The monitor imposed on HESAA is designed to play a less intrusive role than the UMDNJ overseer, although Milgrim, the attorney general, said in an interview Friday that the independent official would be "closely watching the way that [agency officials] conduct business."

Officials at the guarantee agency, while agreeing to the arrangement as part of the voluntary agreement, have expressed concern that the existence of the monitor will diminish investor confidence in the agency. But Milgrim said she envisioned it having the opposite effect.

"It is important for HESAA going forward that the public have confidence that they have agreed to change their rules, and that somebody is making sure that that change is effectuated over the next year," Milgrim said. "It speaks volumes and should be a really positive sign to the public that they know that conflicts have been taken out of the [student loan] industry. It means this agreement has real teeth."

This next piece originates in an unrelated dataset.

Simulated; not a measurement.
{"formula": "AgInS2", "space_group": "I-42d", "property": "doping limits", "method": {"name": "r²SCAN supercells of the charged native defects, at one k-point, corrected for their size, and set against HSE06's band edges, with the energies of some that come near setting a limit from a larger supercell of 96 atoms", "program": "VASP 6.6.1, with our DFT code for the band edges and the permittivity, and pydefect 0.10.1 for the correction", "known_error": "Where two crystals' limits differed by 0.75 eV or more, the one with the lower value had reached the higher measured carrier density in 26 of 26 p-type pairs, mostly against three oxides, and 36 of 47 n-type ones, and in wide gaps the limits can be too hopeful by 0.7 eV or more."}, "notes": ["The limits are from vacancies of Ag, In and S; interstitial Ag, In and S; the antisites S on Ag, S on In, Ag on S, In on S, In on Ag and Ag on In. Net charges are in brackets, with any spin. With its electrons paired, each is taken at its usual charges, or, if it has none, at growing charges of both signs, up to one that is too great for it, and beyond 4 only as far as its ions' full charges lead. Unpaired electrons are tried where one of those states has a level for them. A listed state needn't be the defect's stable one anywhere in the gap, and at a high charge may include carriers that the host traps beside it. The supercell has 48 atoms, and its images lie 10.9 Å apart. There, at one mean-value k-point, away from Γ, VASP relaxed 60 defect structures with PBEsol, and then, with r²SCAN, each defect's best at each charge that it held. A relaxation stops, often at its first step in the second functional, once it is predicted to gain under 4 meV more in the first or 8 meV in the second, and that gain is counted. One that runs out of steps may have up to 50 meV left. The size correction (after Kumagai and Oba) uses a static permittivity of 9.5 to 10.1 by axis.", "A limit is the Fermi level at which the first of these native defects costs nothing, and says nothing of whether a dopant dissolves or is shallow.", "The remaining notes are on the crystal's structure and ground state.", "r²SCAN puts Cu's and Ag's filled d levels too high, so such a compound's gap is typically 0.6 to 1.1 eV too narrow, and can close."], "values": {"host_band_gap_eV": 1.47, "p_type_limit_above_valence_band_eV": 0.08, "n_type_limit_below_conduction_band_eV": -0.18, "growth_for_these_limits": "the best for each doping"}, "structure": {"cell": {"a": 5.897, "c": 11.328}, "sites": [["Ag", "4a", 0, 0, 0], ["In", "4b", 0, 0, 0.5], ["S", "8d", 0.2618, 0.25, 0.125]], "relaxed_in": "r²SCAN", "starting_structure": "a measured one from the Crystallography Open Database"}, "ground_state": {"method": "r²SCAN", "program": "our DFT code", "energy_above_hull_meV_per_atom": 0, "magnetic_order": "none"}, "notes_on_the_results": {"notes": ["Aligned by the mean electrostatic potential, HSE06's valence-band top lies 0.47 eV below r²SCAN's, and its conduction-band bottom 0.18 eV above r²SCAN's, whose gap is 0.81 eV with the supercell's settings. The chemical potentials are bounded by the crystal's competing phases, calculated in our DFT code with r²SCAN at 0 K. Any lower form of its own formula is ignored.", "With r²SCAN, VASP also relaxed the defects that come within 0.2 eV of setting a limit in a larger supercell, of 96 atoms whose images lie 13.7 Å apart, and corrected them likewise. That changed their energies by +0.02 eV for In on Ag (2+), −0.03 eV for interstitial Ag (+) and −0.01 eV for the Ag vacancy (−). The results include those changes, while the structures and the other defects' energies are the first cell's. The first cell alone gave a p-type limit of 0.09 eV and an n-type limit of −0.19 eV. In our tests, doubling the cell once more moved such defects' pinning levels by 0.03 eV on average, either way, and by 0.16 at most.", "p-type limit: 0.08 eV, counted from the valence-band top into the gap. With the Fermi level there, In on Ag (2+) costs nothing. By HSE06's edges that is too near the edge to tell whether p-type doping is hindered. This is in the growth that favours p-type doping most, with chemical potentials, counted from the elements at 0 K, of −0.17 eV for Ag, −2.06 eV for In and −0.04 eV for S, in equilibrium with solid Ag₂S from the Materials Project and solid AgS₂ (structure by analogy). The limit depends on how stable solid AgS₂ really is, for which only a predicted structure was used.", "In that growth, with the Fermi level at the valence-band top, the formation energies, in the order in which the donors would pin it, are −0.17 eV for In on Ag (2+), 0.06 eV for interstitial Ag (+), 1.73 eV for interstitial In (3+), 1.17 eV for the S vacancy (2+), 2.92 eV for In on S (3+), 2.04 eV for interstitial In (2+, spin 1/2), 2.27 eV for S on In (2+, spin 1/2), 1.17 eV for In on Ag (+, spin 1/2), 1.51 eV for S on Ag (+), 3.31 eV for In on S (2+, spin 1/2), 1.68 eV for Ag on S (+), 2.01 eV for S on In (+), 2.44 eV for interstitial In (+), 2.74 eV for the S vacancy (+, spin 1/2) and 3.60 eV for In on S (+). Where a defect costs more at a greater charge, by these energies it never takes that charge with the Fermi level in the gap. In on Ag (2+) has 4 S at 2.51 Å, where Ag had 4 S at 2.56 Å.", "n-type limit: −0.18 eV, counted from the conduction-band bottom into the gap, and so inside the band. Only with the Fermi level there would the Ag vacancy (−) cost nothing. By HSE06's edges that is too near the edge to tell whether n-type doping is hindered. This is in the growth that favours n-type doping most, with chemical potentials, counted from the elements at 0 K, of 0.00 eV for Ag, −0.93 eV for In and −0.69 eV for S, in equilibrium with elemental Ag and solid AgIn₅S₈ from the Materials Project.", "In that growth, with the Fermi level at the conduction-band bottom, the formation energies, in the order in which the acceptors would pin it, are 0.18 eV for the Ag vacancy (−), 1.14 eV for Ag on In (2−), 2.64 eV for the In vacancy (3−), 2.66 eV for the S vacancy (2−), 2.67 eV for the In vacancy (2−, spin 1/2), 1.37 eV for Ag on In (−, spin 1/2), 1.81 eV for the S vacancy (−, spin 1/2), 2.53 eV for Ag on S (−), 2.80 eV for interstitial S (−, spin 1/2) and 3.15 eV for In on S (−). Where a defect costs more at a greater charge, by these energies it never takes that charge with the Fermi level in the gap. For interstitial S (2−) there is only a rough estimate from PBEsol, by which it would pin the Fermi level later. Around the Ag vacancy (−), its 4 nearest S (at first 2.56 Å away) move about 0.1 Å inwards.", "S on Ag (3+), S on Ag (2+), S on In (3+), Ag on S (3+), Ag on S (2+), In on S (5+) and In on S (4+) are left out, since each doesn't hold that charge here, and takes electrons from the valence band or from distant atoms. Ag on S (3−), Ag on S (2−), In on S (3−) and In on S (2−) are left out, since each doesn't hold that charge here, and gives electrons to the conduction band or to distant atoms. Whether a defect holds a charge was tested only in PBEsol or r²SCAN, so a state that is left out might be held with the Fermi level between r²SCAN's band edge and HSE06's. Both limits lie beyond r²SCAN's own band edges, so such a state could pin the Fermi level sooner. A hole or an electron in a wide orbital that is made of a band's own states is taken to move with that band's edge from r²SCAN to HSE06. The formation energies above include that change, which is 0.18 eV for the S vacancy (+, spin 1/2) and 0.47 eV for S on In (2+, spin 1/2)."]}, "run_times": {"this_property": ["Our DFT code, r²SCAN single point (8 atoms, 75 k-points): 8 s on 4 vCPUs (Intel Xeon).", "Our DFT code, HSE06 single point with band energies (8 atoms, 75 k-points, bands at 2 k-points): 42 s on 16 vCPUs (AMD EPYC).", "Our DFT code, r²SCAN single point with band energies (8 atoms, 5×5×5 k-mesh, bands at 4 k-points): 10 s on 4 vCPUs (AMD EPYC).", "Our DFT code, r²SCAN DFPT Γ-point phonons, permittivity and Born charges with their ground state (8 atoms, 147 k-points, further k-points of its own for the field's response): 46 s on 16 vCPUs (Intel Xeon).", "pydefect, finite-size charge corrections, 89 runs: 1 to 3 s each on 4 vCPUs, summing to 2.7 min.", "Its runs, timed or not, include those on the perfect crystal, and any on an element, but not those behind its hull of competing phases."]}}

Officials of the New Jersey guarantor put out their own news release that put a different shading on the agreement signed with the attorney general. It notes that it had adopted the vast majority of changes agreed to in the settlement with the attorney general -- including ending its arrangements with the lenders and certain other marketing practices, adopting a Code of Conduct, hiring a chief compliance officer -- on its own during the last nine months.

“We are pleased, but not surprised, that our efforts to address the Attorney General’s concerns have been successful, resulting in this mutually agreeable resolution that allows us to continue to focus entirely on serving New Jersey students and families,” E. Michael Angulo, the agency's executive director, said in a prepared statement.

Milgrim's office also announced Thursday that 41 colleges in the state had voluntarily agreed to sign the code of conduct that she distributed to all New Jersey public and private institutions last fall. She said another four are in negotiations to endorse the code, which bars lender payments to financial aid offices, staffing of financial aid offices by loan providers, and "opportunity loans" from lenders to students who would not otherwise qualify for student loans.

The attorney general said that 11 other colleges in the state had adopted their own codes of conduct (which her office is reviewing to ensure that they largely mirror her proposed code), and that at least 9 institutions that had not adopted the code were still under investigation for possible improper financial aid practices. "Are there schools that we have concerns about? Yes."